▶ [Required work] The data must be transcribed exactly, with no line missing.

▶ [Recorded information]
First-principles data

Formula, Space group, System, Method, Remark, Result, lab value
barium strontium gold phosphide BaSrAuP, F-43m, -, rSCAN, -, theoretical direct band gap 1.132 eV, -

▶ [Answer section]
First-principles data

Formula, Space group, System, Method, Remark, Result, lab value
barium strontium gold phosphide BaSrAuP, F-43m, -, rSCAN, -, theoretical direct band gap 1.132 eV, -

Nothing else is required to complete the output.